1. #1
    Sr. Information Officer
    NJFFSA16's Avatar
    Join Date
    Aug 2001
    25 NW of the GW

    Angry ND schools & fire codes

    BISMARCK, N.D. (AP) - Seven schools still do not meet state fire
    code rules, state officials say.
    The Department of Public Instruction said officials of all seven
    plan to be in compliance by the end of the school year.
    More than 100 schools were cited by the state Fire Marshal in
    January for repeat deficiencies on fire safety inspections. The
    list has since been narrowed to seven: Alexander, Dunseith,
    Fessenden, Griggs County Central elementary, Kenmare, Lisbon and
    State Sen. Dwight Cook, R-Mandan, said he was surprised that
    only seven were left with violations.
    "I'm tickled pink," the Interim Education Committee chairman
    said. "I didn't expect we could get to that point. The other seven
    will get there soon."
    Alexander Superintendent Murray Kline said his school district
    will replace glass in doors that lead to school corridors within a
    month.
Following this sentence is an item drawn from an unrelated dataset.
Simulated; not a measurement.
{"formula": "SrSnS3", "space_group": "R-3", "property": "relaxed structure and formation energy", "method": {"name": "r²SCAN+rVV10", "program": "dft"}, "notes": ["A learned potential took the relaxation's first steps, and DFT finished it. No distortion of lower symmetry was looked for, except any that an order of spins or orbitals brings, so the crystal may be unstable against one.", "The values with spin–orbit coupling rest on a further run, with no atom moved. All the others leave it out.", "The hull is built from a list of measured and predicted phases of these elements, in the same method. Most of those were relaxed by a learned potential and then loosely by DFT, which in a few left the potential's cell as it was.", "The formation energy is relative to fcc Sr (ferromagnetic in r²SCAN+rVV10, unlike the real metal; the moments lower that metal by about 8 meV per Sr atom), grey Sn and orthorhombic S₈.", "The gap in r²SCAN+rVV10 is typically 20 to 30% too narrow, by our tests."], "values": {"formation_energy_eV_per_atom": -1.24, "energy_above_hull_meV_per_atom": 99, "cohesive_energy_eV_per_atom": 4.17, "band_gap_eV": 2.1, "gap_is_direct": false, "least_direct_gap_eV": 2.18, "density_g_per_cm3": 3.92, "volume_Å3_per_atom": 25.66, "magnetic_order": "none", "formation_energy_with_spin_orbit_eV_per_atom": -1.237, "band_gap_with_spin_orbit_eV": 2.1, "least_direct_gap_with_spin_orbit_eV": 2.16, "dimensions_of_bonding": 3, "is_polar": false, "nearest_neighbours_Å": {"Sn–S": 2.56, "Sr–S": 2.89}, "neighbours": {"Sr": "6 S (3 at 2.89 and 3 at 3.06 Å) [SrS₆ octahedron, angles 70 to 104°]", "Sn": "6 S (3 at 2.56 and 3 at 2.59 Å) [SnS₆ octahedron, angles 81 to 101°]", "S": "2 Sn at 2.56 and 2.59 Å (99° apart) and 2 Sr at 2.89 and 3.06 Å"}, "shortest_distances_of_other_pairs_Å": {"Sr–Sn": 3.88, "Sn–Sn": 3.93}, "lowest_mixture_of_other_formulas": [{"formula": "Sr3Sn2S7", "space_group": "Pbam", "share_of_atoms": 0.8, "formation_energy_eV_per_atom": -1.516, "structure_is_from": "the Materials Project"}, {"formula": "SnS2", "space_group": "P-3m1", "share_of_atoms": 0.2, "formation_energy_eV_per_atom": -0.521, "structure_is_from": "the Materials Project"}], "energy_above_that_mixture_meV_per_atom": 77}, "structure": {"cell": {"a": 6.787, "c": 19.294}, "sites": [["Sr", "6c", 0, 0, 0.1381], ["Sn", "6c", 0, 0, 0.3393], ["S", "18f", 0.0118, 0.3946, 0.9233]], "relaxed_in": "r²SCAN+rVV10", "before_relaxation": {"source": "a calculated one from the Alexandria database", "space_group": "R-3", "cell": {"a": 6.862, "c": 19.506}, "sites": [["Sr", "6c", 0, 0, 0.1374], ["Sn", "6c", 0, 0, 0.3399], ["S", "18f", 0.0141, 0.3958, 0.9232]]}}, "notes_on_the_results": {"notes": ["Through its 6 S, Sr shares a face with 1 Sn, edges with 3 Sr, and corners with 9 Sn. Through its 6 S, Sn shares a face with 1 Sr, edges with 3 Sn, and corners with 9 Sr.", "The crystal lies 99 meV per atom above another structure of this formula, one from the Materials Project in space group Pnma. That structure has a formation energy of −1.339 eV per atom and 22.6 Å³ per atom, and is listed with 20 atoms in its primitive cell. On its own mesh of k-points, that structure's gap is 1.1 eV in r²SCAN+rVV10. The Materials Project or the COD lists a sample in that space group.", "No moments survive from a start with parallel spins.", "The band gap is indirect, from a point near k = (0.21, −0.15, 1.2) to Γ. The least direct gap lies at a point near k = (0.05, 0.02, 1.5). Here k is in the reciprocal axes of the conventional cell."], "on_the_method": {"known_error": "On compounds with a large volume per atom in our tests, it missed measured formation enthalpies by 0.06 eV per atom and volumes by 1.7% on average. Its competing phases and elements may have used any of our builds. Put on one zero, their energies agreed within 0.13 meV per atom in nine of ten, but about one magnetic run in fifty ended in another state."}}, "run_times": {"relaxation_and_ground_state": ["The learned potential PET-MAD, first guess at the structure, which DFT may not use (10 atoms): 13 s on 4 vCPUs (AMD EPYC).", "r²SCAN+rVV10 single point, 3 runs (10 atoms): from 8 s (25 k-points) to 19 s (196 k-points) on 4 vCPUs (Intel Xeon), summing to 43 s.", "r²SCAN+rVV10 relaxation (10 atoms, 50 k-points, 5 steps): 7 s on 16 vCPUs (Intel Xeon).", "r²SCAN+rVV10 single point with band energies, 3 runs (10 atoms, 50 k-points): from 15 s (bands at 30 k-points) to 18 s (bands at 41 k-points) on 4 vCPUs (Intel Xeon), summing to 50 s.", "r²SCAN+rVV10+SOC single point with band energies (10 atoms, 25 k-points, bands at 11 k-points): 11 s on 16 vCPUs (Intel Xeon).", "Together these used 12 vCPU-minutes."]}}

Kline said students' safety is not at risk.
    Greg Haugland, the superintendent at Kenmare, said electricians
    will begin installing smoke detectors in the high school building
    next week. He said the smoke detectors were not installed earlier
    because school officials were looking for an electrician who could
    offer a competitive price.
    Lisbon School District has been working since December on a $1
    million renovation project, which includes a new fire alarm system,
    said Superintendent Steve Johnson.
    "These are just deficiencies," he said. "We are not
    jeopardizing the safety of our children."
    Fessenden Superintendent Steve Stevenson said leaky school roofs
    were fixed this summer and other work at the school should be
    finished by next week.
    Griggs County Central school voters earlier this week approved a
    $2.8 million plan to close the two elementary schools in the
    district and move all students into one building.
    In letters sent to the schools Monday, State Superintendent of
    Public Instruction Wayne Sanstead said most schools were in
    compliance with the fire code rules but some had not completed
    their work.
    "Parents believe their children are safe in North Dakota's
    schools. It is not the Department's intention to alarm parents but
    to alert them," Sanstead said.
    Parents who send their children to schools that fail to meet
    fire code rules could be considered to be in violation of the
    state's compulsory attendance law, he said.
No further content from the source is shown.